If you get bored by stats, there are some choice bits. For example, the government has clearly been stung by the criticism of its HB changes. In response to concerns about the impact of these changes on the “new flexibilities” around homelessness discharge, DCLG says:
6.6 In fact, in the vast majority of areas, people will see a reduction of £15 per week or less in the Local Housing Allowance. We expect that some people will be able to make up the shortfall themselves and other tenants will be able to renegotiate rents with their landlords.
6.7 In some of the more expensive areas in the country there may be less affordable property available so some tenants may need to move to find cheaper accommodation. Even so, nearly a third of properties will still be affordable to Housing Benefit customers in London. Government is making £190m of additional funding available to help local authorities to provide support where it is needed.
Whether you buy into that or not, the empirical evidence to follow of the evaluation of these changes will prove interesting (DWP were trying to get an evaluation commissioned within a timescale so tight that some people didn’t bother putting in).
There’s also criticism of some respondents failing to appreciate that separating transfer applicants from newbies won’t be a requirement, just an option.
But the really crucial bits of this document are in Section 8. Here, DCLG begins to outline its thinking on what the tenancy and mobility standards might look like (and, on which they are going to consult again): paras 8.10-12 and 8.24 are required reading. I don’t repeat them here as they are long but scroll down to page 48-9 and 51-2. The latter is a little dull – internet-based mobility search engines but note the final bullet on p 52, which follows some of the responses that many tenants just don’t have internet access.
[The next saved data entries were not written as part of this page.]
| Compound | Symmetry | Functional | Result |
|---|---|---|---|
| crawfordite (Na3Sr(CO3)(PO4)) | - | DFT (r2SCAN) | stiffness matrix element C44 21.4 GPa; stiffness matrix element C55 24.6 GPa; stiffness matrix element C66 10.6 GPa; stiffness matrix element C15 -5.4 GPa; stiffness matrix element C25 3.6 GPa; stiffness matrix element C35 -2.8 GPa |
| triclinic NSe2 | P1 | r²SCAN+rVV10 | stiffness matrix element C11 11.1 GPa; stiffness matrix element C12 8.8 GPa; stiffness matrix element C13 2.1 GPa; stiffness matrix element C22 16.3 GPa; stiffness matrix element C23 4.4 GPa; stiffness matrix element C33 8.0 GPa |
| monoclinic Mg(VO)2(PO4)2 | C2/m | r²SCAN+U | stiffness matrix element C44 44.3 GPa; stiffness matrix element C55 60.4 GPa; stiffness matrix element C66 24.4 GPa; stiffness matrix element C15 -8.0 GPa; stiffness matrix element C25 9.1 GPa; stiffness matrix element C35 -37.2 GPa |
| triclinic Tb2CuGe4O12 | P-1 | DFT (r2SCAN) | stiffness matrix element C44 44.5 GPa; stiffness matrix element C55 55.7 GPa; stiffness matrix element C66 48.5 GPa; stiffness matrix element C14 -10.7 GPa; stiffness matrix element C15 -2.1 GPa; stiffness matrix element C16 -12.3 GPa |
| DyRu2P2 | I4/mmm | DFT (r2SCAN) | stiffness matrix element C11 349 GPa; stiffness matrix element C12 136 GPa; stiffness matrix element C13 99.4 GPa; stiffness matrix element C33 259 GPa; stiffness matrix element C44 96.1 GPa; stiffness matrix element C66 158 GPa |
| triclinic C12H18N8O6 | P-1 | r²SCAN+rVV10 | stiffness matrix element C11 22.5 GPa; stiffness matrix element C12 16.3 GPa; stiffness matrix element C13 16.0 GPa; stiffness matrix element C22 27.6 GPa; stiffness matrix element C23 13.2 GPa; stiffness matrix element C33 26.4 GPa |
| monoclinic LaTaO4 (lanthanum tantalum oxide) | P21/c | DFT (r2SCAN) | stiffness matrix element C46 -42.5 GPa |
| tetragonal Cs4SeS | P4/mmm | r²SCAN+rVV10 | stiffness matrix element C11 22.5 GPa; stiffness matrix element C12 13.1 GPa; stiffness matrix element C13 10.8 GPa; stiffness matrix element C33 25.7 GPa; stiffness matrix element C44 4.6 GPa; stiffness matrix element C66 7.2 GPa |
| monoclinic intermetallic Mg2Ag2Ga3 | C2/m | DFT (r2SCAN) | stiffness matrix element C46 5.3 GPa |
| triclinic Cr(O2)F4 | P-1 | r²SCAN+rVV10 | stiffness matrix element C24 -1.1 GPa; stiffness matrix element C25 0.4 GPa; stiffness matrix element C26 2.0 GPa; stiffness matrix element C34 0.9 GPa; stiffness matrix element C35 0.7 GPa; stiffness matrix element C36 -1.6 GPa |
| triclinic ZnP4O11 | P-1 | DFT (r2SCAN) | stiffness matrix element C44 35.9 GPa; stiffness matrix element C55 33.4 GPa; stiffness matrix element C66 25.8 GPa; stiffness matrix element C14 1.6 GPa; stiffness matrix element C15 3.4 GPa; stiffness matrix element C16 -4.0 GPa |
| triclinic AgCu2SiF8 | P-1 | DFT (r2SCAN) | stiffness matrix element C45 2.4 GPa; stiffness matrix element C46 -4.5 GPa; stiffness matrix element C56 -2.9 GPa |
| monoclinic intermetallic Y2PtSn | P21/m | DFT (r2SCAN) | stiffness matrix element C11 148 GPa; stiffness matrix element C12 62.8 GPa; stiffness matrix element C13 38.6 GPa; stiffness matrix element C22 136 GPa; stiffness matrix element C23 85.3 GPa; stiffness matrix element C33 105 GPa |
| hexagonal CaRh3ZnSi (calcium rhodium zinc silicide) | P-6m2 | DFT (r2SCAN) | stiffness matrix element C11 182 GPa; stiffness matrix element C12 102 GPa; stiffness matrix element C13 128 GPa; stiffness matrix element C33 258 GPa; stiffness matrix element C44 73.8 GPa |
| trigonal Ba3Mg2Cu2Sb4 (barium magnesium copper antimonide) | P-3m1 | r²SCAN+rVV10 | stiffness matrix element C11 92.3 GPa; stiffness matrix element C12 28.3 GPa; stiffness matrix element C13 25.4 GPa; stiffness matrix element C33 75.2 GPa; stiffness matrix element C44 32.5 GPa; stiffness matrix element C14 4.3 GPa |
| monoclinic AgV6O15 (silver vanadium oxide) | Cm | r²SCAN+U | stiffness matrix element C44 44.2 GPa; stiffness matrix element C55 35.8 GPa; stiffness matrix element C66 43.7 GPa; stiffness matrix element C15 3.2 GPa; stiffness matrix element C25 -15.3 GPa; stiffness matrix element C35 -17.0 GPa |
| monoclinic SrSe3 (strontium selenide) | Pc | r²SCAN+rVV10 | stiffness matrix element C44 20.8 GPa; stiffness matrix element C55 10.0 GPa; stiffness matrix element C66 12.3 GPa; stiffness matrix element C15 -5.1 GPa; stiffness matrix element C25 1.8 GPa; stiffness matrix element C35 2.5 GPa |
| triclinic TiV3Sb2(PO4)6 | P1 | r²SCAN+U | stiffness matrix element C45 9.0 GPa; stiffness matrix element C46 -0.2 GPa; stiffness matrix element C56 -2.3 GPa |
| Ni3P2 | C2/m | DFT (r2SCAN) | stiffness matrix element C46 -9.1 GPa |
| BaRu2Ga2C | P4/mmm | DFT (r2SCAN) | stiffness matrix element C11 292 GPa; stiffness matrix element C12 116 GPa; stiffness matrix element C13 49.8 GPa; stiffness matrix element C33 105 GPa; stiffness matrix element C44 80.3 GPa; stiffness matrix element C66 113 GPa |
| V6MnNi | Pm-3 | DFT (r2SCAN) | stiffness matrix element C11 352 GPa; stiffness matrix element C12 95.2 GPa; stiffness matrix element C44 87.3 GPa |
| orthorhombic ScHfPt4Si2 (scandium hafnium platinum silicide) | Amm2 | DFT (r2SCAN) | stiffness matrix element C11 426 GPa; stiffness matrix element C12 153 GPa; stiffness matrix element C13 110 GPa; stiffness matrix element C22 292 GPa; stiffness matrix element C23 164 GPa; stiffness matrix element C33 298 GPa |
| monoclinic Na3Y(BO3)2 | P21/c | DFT (r2SCAN) | stiffness matrix element C46 -8.8 GPa |
| orthorhombic La5Ge6 (lanthanum germanide) | Cmmm | DFT (r2SCAN) | stiffness matrix element C11 116 GPa; stiffness matrix element C12 23.5 GPa; stiffness matrix element C13 61.9 GPa; stiffness matrix element C22 134 GPa; stiffness matrix element C23 42.0 GPa; stiffness matrix element C33 107 GPa |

There’s more choice bits in Section 8:
- the length of the flexible tenancy: despite “a large majority” of respondents believing that two years isn’t long enough (para 3.24), the two year period remains “though we would expect … the vast majority of tenancies to be provided on longer terms, particularly for vulnerable households or those with children” (para 8.6);
- the length of the flexible tenancy (again): despite “a majority of respondents” believing that there should be a longer minimum term for some groups (eg those fleeing domestic violence or with children in full time education) (paras 3.29-30), this hasn’t found its way into the proposals (or at least I couldn’t find it, presumably because of the prospect of legal challenge);
- allocations: apparently, the additional flexibility achieved by taking transfers out of the equation (if so desired) will lead to “less risk of challenge from those on the waiting list in housing need” (para 8.16);
- allocations (again): this is really for the afficionado, who’s aware of priority schemes for “good tenants” (like operates in Irwell Valley), but the government appears to back allocations schemes which “rewards tenants with a good track record” (para 8.17), which might make for an interesting series of challenges.
My sense is that, perhaps counterintuitively given the “local” nature that there will be plenty of opportunities for lawyers to muscle in on the local love-in – consultation on changes; increased use of internal reviews/appeals/complaints (see bullet points 4 and 6 in para 8.11); definition of “vulnerable households” (see bullet point 7 in para 8.11); issues over tenancy renewals, etc. There are lots of unfortunate traps here and, one notable absence from this summary (which was presumably raised by at least the lawyer respondents, who don’t get mentioned [!]): Pinnock.